* [Activity] For the entries below, the result should be an exact transcription of the lines from the one with "Ti4ZrN4, I4/m, -3%" up to and including the one with "SnO (tin(II) oxide)", and only those.

Dataset excerpts
--------------------

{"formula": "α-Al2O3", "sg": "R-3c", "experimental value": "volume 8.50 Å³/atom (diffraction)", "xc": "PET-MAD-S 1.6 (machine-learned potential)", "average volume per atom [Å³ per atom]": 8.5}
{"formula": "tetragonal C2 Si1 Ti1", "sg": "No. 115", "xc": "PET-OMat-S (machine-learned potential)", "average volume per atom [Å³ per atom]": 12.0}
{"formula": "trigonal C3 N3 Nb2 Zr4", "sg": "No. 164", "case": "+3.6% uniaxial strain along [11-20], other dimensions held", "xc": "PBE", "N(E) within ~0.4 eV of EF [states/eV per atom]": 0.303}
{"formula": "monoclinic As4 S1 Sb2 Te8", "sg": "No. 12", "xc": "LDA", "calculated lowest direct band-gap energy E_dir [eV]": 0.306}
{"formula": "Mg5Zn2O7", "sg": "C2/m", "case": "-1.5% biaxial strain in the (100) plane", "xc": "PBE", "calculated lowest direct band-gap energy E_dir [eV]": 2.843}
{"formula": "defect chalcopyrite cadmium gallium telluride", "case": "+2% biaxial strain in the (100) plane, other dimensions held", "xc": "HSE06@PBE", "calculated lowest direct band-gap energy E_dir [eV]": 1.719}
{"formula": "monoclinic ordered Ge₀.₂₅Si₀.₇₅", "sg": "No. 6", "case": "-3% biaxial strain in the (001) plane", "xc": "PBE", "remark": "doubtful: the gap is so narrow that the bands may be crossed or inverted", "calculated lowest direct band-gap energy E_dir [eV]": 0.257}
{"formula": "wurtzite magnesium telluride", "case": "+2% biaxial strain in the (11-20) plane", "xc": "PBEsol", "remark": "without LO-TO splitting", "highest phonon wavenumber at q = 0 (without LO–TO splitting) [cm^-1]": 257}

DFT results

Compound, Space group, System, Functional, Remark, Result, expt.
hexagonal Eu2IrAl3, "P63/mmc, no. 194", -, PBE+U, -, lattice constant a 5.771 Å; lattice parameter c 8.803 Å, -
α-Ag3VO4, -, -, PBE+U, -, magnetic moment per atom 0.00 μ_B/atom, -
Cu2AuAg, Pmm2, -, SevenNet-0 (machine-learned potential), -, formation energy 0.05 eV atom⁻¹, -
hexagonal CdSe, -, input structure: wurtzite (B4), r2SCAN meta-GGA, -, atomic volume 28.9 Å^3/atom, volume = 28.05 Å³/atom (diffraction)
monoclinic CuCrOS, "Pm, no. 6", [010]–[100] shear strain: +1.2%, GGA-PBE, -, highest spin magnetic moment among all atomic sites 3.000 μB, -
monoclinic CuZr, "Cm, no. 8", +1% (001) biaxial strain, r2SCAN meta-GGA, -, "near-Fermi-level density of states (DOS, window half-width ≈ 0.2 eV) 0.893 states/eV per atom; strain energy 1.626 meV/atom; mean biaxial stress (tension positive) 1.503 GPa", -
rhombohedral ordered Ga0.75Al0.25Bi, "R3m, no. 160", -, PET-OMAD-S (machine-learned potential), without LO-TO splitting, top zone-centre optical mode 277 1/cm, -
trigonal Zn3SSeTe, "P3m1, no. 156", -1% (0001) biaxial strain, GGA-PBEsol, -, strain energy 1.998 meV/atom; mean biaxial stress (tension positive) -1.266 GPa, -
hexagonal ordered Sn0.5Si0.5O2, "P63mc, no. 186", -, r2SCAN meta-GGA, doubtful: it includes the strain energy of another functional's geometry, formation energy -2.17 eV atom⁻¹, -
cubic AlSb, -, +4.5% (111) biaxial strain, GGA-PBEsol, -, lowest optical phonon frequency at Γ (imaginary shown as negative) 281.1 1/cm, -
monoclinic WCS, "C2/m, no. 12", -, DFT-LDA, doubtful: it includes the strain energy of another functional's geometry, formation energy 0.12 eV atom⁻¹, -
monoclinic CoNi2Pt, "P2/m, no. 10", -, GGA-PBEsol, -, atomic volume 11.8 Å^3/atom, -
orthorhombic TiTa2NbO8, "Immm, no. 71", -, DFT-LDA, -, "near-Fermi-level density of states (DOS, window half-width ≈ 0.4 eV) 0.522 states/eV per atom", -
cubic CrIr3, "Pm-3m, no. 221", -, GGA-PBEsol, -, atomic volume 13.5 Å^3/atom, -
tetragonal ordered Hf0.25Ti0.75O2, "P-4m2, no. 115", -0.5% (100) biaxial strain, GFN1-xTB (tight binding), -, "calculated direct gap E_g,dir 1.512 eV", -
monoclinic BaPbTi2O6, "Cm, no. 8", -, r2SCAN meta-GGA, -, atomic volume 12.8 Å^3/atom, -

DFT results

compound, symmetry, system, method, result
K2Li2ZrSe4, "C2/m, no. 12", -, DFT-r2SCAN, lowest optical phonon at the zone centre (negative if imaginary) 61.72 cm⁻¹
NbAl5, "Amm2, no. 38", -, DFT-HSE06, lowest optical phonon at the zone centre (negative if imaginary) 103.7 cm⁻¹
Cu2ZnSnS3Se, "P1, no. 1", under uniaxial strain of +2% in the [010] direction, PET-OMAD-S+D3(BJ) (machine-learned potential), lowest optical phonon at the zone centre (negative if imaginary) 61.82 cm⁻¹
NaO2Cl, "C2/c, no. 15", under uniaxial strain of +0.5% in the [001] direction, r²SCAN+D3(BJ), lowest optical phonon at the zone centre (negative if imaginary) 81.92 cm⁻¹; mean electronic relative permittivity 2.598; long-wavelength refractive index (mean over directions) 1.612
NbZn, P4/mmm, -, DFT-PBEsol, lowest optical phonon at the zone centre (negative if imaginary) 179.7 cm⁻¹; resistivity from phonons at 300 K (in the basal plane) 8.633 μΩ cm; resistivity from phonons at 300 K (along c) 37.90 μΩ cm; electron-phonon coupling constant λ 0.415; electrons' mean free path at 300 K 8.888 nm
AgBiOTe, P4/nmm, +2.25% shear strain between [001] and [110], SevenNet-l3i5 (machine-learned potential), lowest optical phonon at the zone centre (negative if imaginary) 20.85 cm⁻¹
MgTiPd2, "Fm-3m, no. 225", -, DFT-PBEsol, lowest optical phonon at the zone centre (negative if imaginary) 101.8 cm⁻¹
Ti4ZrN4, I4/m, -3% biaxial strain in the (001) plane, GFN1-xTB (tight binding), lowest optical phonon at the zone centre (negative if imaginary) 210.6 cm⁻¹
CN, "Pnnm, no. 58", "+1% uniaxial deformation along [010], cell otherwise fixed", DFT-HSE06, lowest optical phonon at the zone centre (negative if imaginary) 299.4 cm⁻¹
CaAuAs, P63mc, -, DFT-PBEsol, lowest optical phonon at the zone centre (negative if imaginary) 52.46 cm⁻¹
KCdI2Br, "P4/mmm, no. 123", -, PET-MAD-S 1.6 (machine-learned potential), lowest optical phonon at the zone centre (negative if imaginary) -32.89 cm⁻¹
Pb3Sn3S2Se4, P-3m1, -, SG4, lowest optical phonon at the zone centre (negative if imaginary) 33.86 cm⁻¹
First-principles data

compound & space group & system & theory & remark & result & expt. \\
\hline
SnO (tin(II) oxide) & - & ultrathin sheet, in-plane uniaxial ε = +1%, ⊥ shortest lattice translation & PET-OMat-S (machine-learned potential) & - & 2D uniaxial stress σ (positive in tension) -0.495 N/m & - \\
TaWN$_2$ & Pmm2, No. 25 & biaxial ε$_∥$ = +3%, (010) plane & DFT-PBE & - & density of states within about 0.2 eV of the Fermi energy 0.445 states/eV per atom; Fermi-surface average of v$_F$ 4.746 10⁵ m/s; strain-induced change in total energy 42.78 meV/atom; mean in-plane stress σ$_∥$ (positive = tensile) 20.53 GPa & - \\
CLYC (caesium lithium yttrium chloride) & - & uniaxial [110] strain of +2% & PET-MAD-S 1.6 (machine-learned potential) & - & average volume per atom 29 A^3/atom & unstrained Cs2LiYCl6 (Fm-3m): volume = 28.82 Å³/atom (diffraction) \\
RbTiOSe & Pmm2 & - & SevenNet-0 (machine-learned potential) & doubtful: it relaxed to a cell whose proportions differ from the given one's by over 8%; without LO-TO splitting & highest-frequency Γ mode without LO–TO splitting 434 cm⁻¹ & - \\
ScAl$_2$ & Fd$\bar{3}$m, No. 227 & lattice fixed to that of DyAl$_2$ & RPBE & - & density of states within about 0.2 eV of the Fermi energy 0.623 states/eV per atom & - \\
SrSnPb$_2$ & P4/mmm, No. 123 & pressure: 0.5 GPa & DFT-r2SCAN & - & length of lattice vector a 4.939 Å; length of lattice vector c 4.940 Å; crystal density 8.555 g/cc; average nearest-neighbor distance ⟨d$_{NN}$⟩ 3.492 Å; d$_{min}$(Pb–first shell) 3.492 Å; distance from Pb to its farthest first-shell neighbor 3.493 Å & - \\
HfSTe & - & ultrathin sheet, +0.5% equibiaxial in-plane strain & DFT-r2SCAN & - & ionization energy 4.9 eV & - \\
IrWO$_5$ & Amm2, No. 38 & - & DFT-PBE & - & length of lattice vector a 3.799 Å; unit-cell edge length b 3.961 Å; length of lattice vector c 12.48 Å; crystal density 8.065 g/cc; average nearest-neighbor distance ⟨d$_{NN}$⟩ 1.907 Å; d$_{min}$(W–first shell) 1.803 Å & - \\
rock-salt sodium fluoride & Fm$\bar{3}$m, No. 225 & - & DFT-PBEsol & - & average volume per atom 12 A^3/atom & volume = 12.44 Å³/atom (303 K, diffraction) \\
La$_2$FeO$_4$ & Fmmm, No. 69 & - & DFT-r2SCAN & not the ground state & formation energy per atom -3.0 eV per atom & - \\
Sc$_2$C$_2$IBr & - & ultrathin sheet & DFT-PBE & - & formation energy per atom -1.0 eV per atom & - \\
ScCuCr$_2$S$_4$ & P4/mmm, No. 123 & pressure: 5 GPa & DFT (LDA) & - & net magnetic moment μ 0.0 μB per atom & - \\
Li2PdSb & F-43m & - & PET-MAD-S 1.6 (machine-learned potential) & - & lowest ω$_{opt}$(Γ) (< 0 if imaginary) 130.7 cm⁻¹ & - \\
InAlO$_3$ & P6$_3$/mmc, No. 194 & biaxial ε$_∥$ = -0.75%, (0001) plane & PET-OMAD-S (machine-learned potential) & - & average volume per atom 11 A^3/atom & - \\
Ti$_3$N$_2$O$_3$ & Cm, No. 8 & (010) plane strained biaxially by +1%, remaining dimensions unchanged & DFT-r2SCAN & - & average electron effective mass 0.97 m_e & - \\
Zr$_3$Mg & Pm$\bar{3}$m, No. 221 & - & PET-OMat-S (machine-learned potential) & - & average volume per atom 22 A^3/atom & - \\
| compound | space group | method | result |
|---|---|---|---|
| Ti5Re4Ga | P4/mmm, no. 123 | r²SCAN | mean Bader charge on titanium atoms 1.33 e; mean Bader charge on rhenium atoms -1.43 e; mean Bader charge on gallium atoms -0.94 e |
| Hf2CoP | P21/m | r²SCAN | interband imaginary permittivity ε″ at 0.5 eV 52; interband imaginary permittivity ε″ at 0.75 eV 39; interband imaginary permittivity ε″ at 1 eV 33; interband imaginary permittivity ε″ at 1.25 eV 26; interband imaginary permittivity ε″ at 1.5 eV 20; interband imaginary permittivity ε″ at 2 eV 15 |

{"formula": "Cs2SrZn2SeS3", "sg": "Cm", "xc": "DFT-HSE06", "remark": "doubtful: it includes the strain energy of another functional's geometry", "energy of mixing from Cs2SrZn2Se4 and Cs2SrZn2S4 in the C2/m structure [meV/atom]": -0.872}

--------------------

* [Answer box]
Ti4ZrN4, I4/m, -3% biaxial strain in the (001) plane, GFN1-xTB (tight binding), lowest optical phonon at the zone centre (negative if imaginary) 210.6 cm⁻¹
CN, "Pnnm, no. 58", "+1% uniaxial deformation along [010], cell otherwise fixed", DFT-HSE06, lowest optical phonon at the zone centre (negative if imaginary) 299.4 cm⁻¹
CaAuAs, P63mc, -, DFT-PBEsol, lowest optical phonon at the zone centre (negative if imaginary) 52.46 cm⁻¹
KCdI2Br, "P4/mmm, no. 123", -, PET-MAD-S 1.6 (machine-learned potential), lowest optical phonon at the zone centre (negative if imaginary) -32.89 cm⁻¹
Pb3Sn3S2Se4, P-3m1, -, SG4, lowest optical phonon at the zone centre (negative if imaginary) 33.86 cm⁻¹
First-principles data

compound & space group & system & theory & remark & result & expt. \\
\hline
SnO (tin(II) oxide) & - & ultrathin sheet, in-plane uniaxial ε = +1%, ⊥ shortest lattice translation & PET-OMat-S (machine-learned potential) & - & 2D uniaxial stress σ (positive in tension) -0.495 N/m & - \\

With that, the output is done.